FW: [osis-core] character counting issue: proposed solution

Steve DeRose osis-core@bibletechnologieswg.org
Wed, 19 Jun 2002 21:32:21 -0400


At 10:04 AM -0400 06/19/02, Patrick Durusau wrote:
>Harry,
>
>Thanks for the quick turn around on the analysis!
>
>Steve, since the grain proposal was yours originally, comments on 
>Harry's proposal?
>
>Would make the syntax for the regex a little more manageable. (and 
>punts on all the nasty normalization issues, but as Harry notes, 
>will work most of the time.)
>
>So, drop use of character and use only string? plus occurrence marker?

I thought of the string as merely a check; we could of course think 
of the string as normative and include the number as a check; or not 
include it (though if we don't have both, it's harder to catch errors 
automatically); or make both optional so you can go either way.

If we did the string + occurrence number thing, it would be uglier to 
get point selections (nth occurrence of null string, maybe?), or 
short targets like single characters or common words.
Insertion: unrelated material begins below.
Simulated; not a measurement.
{"conductor": "RhAl (CsCl type)", "boundary": "Σ33 (441)[1-10] symmetric tilt boundary", "disorientation_deg": 20.1, "series": ["The resistance of grain boundaries in RhAl (CsCl type): symmetric tilt about [1-10]", "The resistance of the Σ33 (441)[1-10] symmetric tilt boundary in cubic conductors"], "method": "Landauer transmission at zero bias between two semi-infinite perfect crystals, from plane-wave PAW DFT in our DFT code, in r²SCAN, PBEsol and LAK (the meta-GGA of Lebeda, Aschebrock and Kümmel), all on one structure. The junction's potential comes from a slab of 206 atoms, with about 15 Å or more of each crystal, k-points that span 57 Å or more, Fermi–Dirac occupations at 300 K and no search for lower electronic states. Each crystal's potential comes from a bulk run of its own. The plane waves fade out smoothly around 450 eV in r²SCAN, 360 eV in PBEsol and 570 eV in LAK. The conductance per area, G, is averaged over the electrons' energies at 300 K, with the atoms at rest, and is summed over 1,357 inequivalent k-points in r²SCAN, which the program refined. With G₁ and G₂ the perfect crystals' ballistic conductances, the specific resistance is 1/G − (1/G₁ + 1/G₂)/2, a formula that takes the arriving electrons' directions to be randomised. 1 fΩ m² is 10⁻¹⁵ Ω m². In r²SCAN, PBEsol and LAK we left out the program's second self-consistent run, at 300 K and on refined k-points.", "structure_found_by": "The clean boundary is flat, ordered and at 0 K. 3,747 trials on interatomic potentials, ranked by the learned potential PET-MAD, proposed its forms, at the crystal's own composition. r²SCAN relaxed the best in a periodic bicrystal, whose boundaries are about 12 Å apart, and this is the lowest that ended soundly, or the simplest that ties with it. It was then set between two perfect crystals at r²SCAN's lattice, which were held at the offset of that bicrystal's grains, and r²SCAN relaxed the 24 Å between them again, in a slab with about 7 Å or more of each.", "tests": "On 15 ordered grain boundaries in 11 conductors, 25 Å of each crystal in the slab changed the resistance by at most 0.5%. We also tested leaving out the program's second, refined self-consistent run. After a Gaussian smearing of 0.1 eV, that changed the resistance by about 1% at most in 15 boundaries of elemental metals, but by 5.5% in copper's coherent twin, which reflects only 3%, and by up to 10% in compounds. With Fermi–Dirac occupations at 300 K and k-points that span 57 Å, it changed by at most 2.5% in 18 small boundaries of six compounds, which include that worst one. Relaxing a region about 10 Å thicker around each of those boundaries changed its resistance by at most 2%. As a second code, SIESTA with TBtrans repeated 103 of our smaller ordered boundaries in PBEsol, on the same structures and by the same formula. Of those, 45 had a guest, and 86 were drawn at random. It gave no result on 1 more. It hadn't finished 12 more. Our DFT code's whole resistance differed from SIESTA's by a median 1.3%, and by at most 20%.", "lab_check": "We found no usable measurement of the resistance of a boundary or fault in such a compound. On elemental metals' clean boundaries this method missed its lab check, as in earlier studies, since real polycrystals resisted up to several times as much.", "results": {"r²SCAN": {"specific_resistance_fOhm_m2": 3.7, "conductance_per_fOhm_m2": 0.164, "perfect_crystal's_ballistic_conductance_per_fOhm_m2": 0.417, "percent_of_channels_reflected": 60.6, "program's_estimate_of_the_k_sum's_error_in_the_conductance_percent": 0.7}, "PBEsol": {"specific_resistance_fOhm_m2": 3.47, "conductance_per_fOhm_m2": 0.1719, "perfect_crystal's_ballistic_conductance_per_fOhm_m2": 0.426, "percent_of_channels_reflected": 59.6, "program's_estimate_of_the_k_sum's_error_in_the_conductance_percent": 0.7}, "LAK": {"specific_resistance_fOhm_m2": 4.18, "conductance_per_fOhm_m2": 0.15, "perfect_crystal's_ballistic_conductance_per_fOhm_m2": 0.402, "percent_of_channels_reflected": 62.7, "program's_estimate_of_the_k_sum's_error_in_the_conductance_percent": 0.7}}, "range_across_methods_as_percent_of_their_mean": 18.9, "resistivity_that_one_such_boundary_across_a_line_every_10_nm_would_add_uOhm_cm": {"r²SCAN": 37.0, "PBEsol": 34.7, "LAK": 41.8}, "copper_calculated_likewise": {"boundary": "Σ5 (210)[001] symmetric tilt boundary", "specific_resistance_fOhm_m2": {"r²SCAN": 0.142, "PBEsol": 0.14, "LAK": 0.146}, "this_boundary's_over_that": {"r²SCAN": 26, "PBEsol": 25, "LAK": 29}}, "the_boundary": {"about": "In r²SCAN, for the clean boundary in the periodic bicrystal. A bond joins unlike atoms within 3.22 Å. An atom is disturbed if its neighbours lie, as a root mean square, over a tenth of the shortest bond from their places in either grain.", "lattice_constants_A": [2.979, 2.979, 2.979], "energy_J_m2": 1.609, "excess_volume_A3_per_A2": 0.42, "repeat's_area_A2": 51.0, "the_boundary's_plane_is": "no mirror or glide plane", "disturbed_atoms_per_nm2": 31.4, "net_bonds_missing_per_nm2": 15.7, "shortest_distances_A": {"bicrystal": {"Al–Al": 2.49, "Al–Rh": 2.38, "Rh–Rh": 2.75}, "bulk": {"Al–Al": 2.98, "Al–Rh": 2.58, "Rh–Rh": 2.98}}}, "its_electrons": {"method": "r²SCAN", "percent_reflected_at_0.15_eV_below_the_Fermi_level_at_it_and_0.15_eV_above": [60, 60, 63], "least_and_most_Bader_charge_e": {"between_the_crystals": {"Rh": [-2.72, -1.69], "Al": [1.74, 2.16]}, "in_the_lower_crystal": {"Al": 2.15, "Rh": -2.15}}}, "structure": {"repeat_in_the_plane_A": [[4.2123, 0.0, 0.0], [2.1061, 12.0989, 0.0]], "lower_crystal": {"fills_the_heights_below_A": -0.104, "vectors_A": [[4.2123, 0.0, 0.0], [-2.1061, 12.0989, 0.0], [0.0, -2.9331, 0.5185]], "atoms_A": [["Rh", 2.255, 11.85, 3.655], ["Al", 2.255, 10.75, 5.988]]}, "atoms_between_A": [["Rh", 2.256, 8.182, 0.028], ["Al", 4.362, 6.715, 0.281], ["Rh", 2.256, 5.249, 0.551], ["Al", 4.363, 3.787, 0.799], ["Rh", 2.257, 2.321, 1.067], ["Al", 0.151, 0.856, 1.313], ["Rh", 4.364, 11.485, 1.573], ["Al", 2.258, 10.013, 1.835], ["Rh", 4.364, 8.545, 2.096], ["Al", 2.258, 7.078, 2.362], ["Rh", 4.363, 5.616, 2.624], ["Al", 2.257, 4.155, 2.886], ["Rh", 4.364, 2.691, 3.138], ["Al", 2.258, 1.227, 3.394], ["Rh", 2.259, 11.854, 3.628], ["Al", 4.367, 10.38, 3.902], ["Rh", 2.262, 8.905, 4.152], ["Al", 4.368, 7.437, 4.447], ["Rh", 2.259, 5.98, 4.704], ["Al", 4.364, 4.527, 4.975], ["Rh", 2.256, 3.068, 5.223], ["Al", 4.362, 1.604, 5.471], ["Rh", 2.257, 0.127, 5.683], ["Al", 2.265, 10.755, 5.941], ["Rh", 4.377, 9.266, 6.198], ["Al", 2.27, 7.787, 6.529], ["Rh", 4.37, 6.341, 6.797], ["Al", 2.255, 4.897, 7.096], ["Rh", 4.355, 3.454, 7.313], ["Al", 2.245, 1.973, 7.56], ["Rh", 0.141, 0.492, 7.72], ["Al", 4.382, 11.111, 8.001], ["Rh", 2.295, 9.65, 8.198], ["Al", 4.411, 8.174, 8.615], ["Rh", 2.287, 6.708, 8.883], ["Al", 4.358, 5.305, 9.328], ["Rh", 2.225, 3.825, 9.445], ["Al", 4.331, 2.348, 9.575], ["Rh", 2.217, 0.832, 9.735], ["Al", 2.34, 11.408, 10.062], ["Rh", 4.501, 10.036, 10.251], ["Al", 2.424, 8.665, 10.516], ["Rh", 4.49, 7.231, 11.009], ["Rh", 4.216, 1.088, 11.641], ["Al", 2.18, 5.596, 11.656], ["Al", 2.121, 2.485, 11.651], ["Rh", 4.24, 4.103, 11.645], ["Al", 1.76, 8.178, 12.861], ["Rh", 3.869, 9.65, 12.911], ["Al", 6.055, 11.126, 13.003], ["Rh", 2.008, 0.638, 13.476], ["Al", 4.103, 2.199, 13.741], ["Rh", 2.003, 3.675, 13.873], ["Al", 4.079, 5.181, 13.971], ["Rh", 1.937, 6.465, 14.562], ["Al", 3.999, 7.923, 14.713], ["Rh", 1.902, 9.408, 15.033], ["Al", 4.032, 10.867, 15.161], ["Rh", 4.074, 0.245, 15.492], ["Al", 1.973, 1.733, 15.689], ["Rh", 4.078, 3.221, 15.999], ["Al", 1.963, 4.648, 16.27], ["Rh", 4.058, 6.103, 16.573], ["Al", 1.942, 7.577, 16.807], ["Rh", 4.043, 9.054, 17.075], ["Al", 1.946, 10.529, 17.298], ["Rh", 4.062, 11.988, 17.557], ["Al", 4.065, 1.353, 17.778], ["Rh", 1.96, 2.816, 18.071], ["Al", 4.064, 4.286, 18.344], ["Rh", 1.954, 5.743, 18.629], ["Al", 4.057, 7.212, 18.857], ["Rh", 1.95, 8.684, 19.136], ["Al", 4.058, 10.156, 19.37], ["Rh", 6.166, 11.619, 19.635], ["Al", 1.955, 0.981, 19.875], ["Rh", 4.062, 2.446, 20.146], ["Al", 1.956, 3.911, 20.41], ["Rh", 4.062, 5.38, 20.684], ["Al", 1.955, 6.849, 20.936], ["Rh", 4.06, 8.317, 21.193], ["Al", 1.954, 9.786, 21.45], ["Rh", 4.061, 11.25, 21.706], ["Al", 4.062, 0.617, 21.965], ["Rh", 1.956, 2.08, 22.219], ["Al", 4.062, 3.546, 22.487], ["Rh", 1.956, 5.013, 22.743], ["Al", 4.062, 6.482, 23.01], ["Rh", 1.956, 7.95, 23.257], ["Al", 4.063, 9.415, 23.529]], "upper_crystal": {"fills_the_heights_above_A": 23.648, "vectors_A": [[-4.2123, 0.0, 0.0], [2.1061, -12.0989, 0.0], [0.0, 2.9331, 0.5185]], "atoms_A": [["Rh", 4.064, 0.249, 15.482], ["Al", 4.064, 1.349, 17.815]]}}, "run_times": ["r²SCAN relaxation between two leads, in our DFT code (144 atoms): 15 s on one H200.", "r²SCAN transmission in our DFT code (206 atoms): 445 s on one H100.", "PBEsol transmission in our DFT code (206 atoms): 390 s on one H100.", "LAK transmission in our DFT code (206 atoms): 557 s on one H100."]}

It assumes the 
string length is the same as the target length, which we didn't have 
to assume before when we had a lenght (though I think we should have 
at least made the *default* length match the string, if we hadn't 
said that already). I think it still has the normalization problem 
just to match the strings (though maybe not quite as bad; haven't 
thought it all the way through yet).

I'm inclined to suggest:

a) change 'character' to 'code point' and explain that it's dumb.

b) adopt Harry's method of looking forward upon finding mismatch.

c) make the +length optional, and default it to the string length

d) state that length 0 is a point selection before the nth char

e) state that offsets start at 1 and can't be negative to count backwards.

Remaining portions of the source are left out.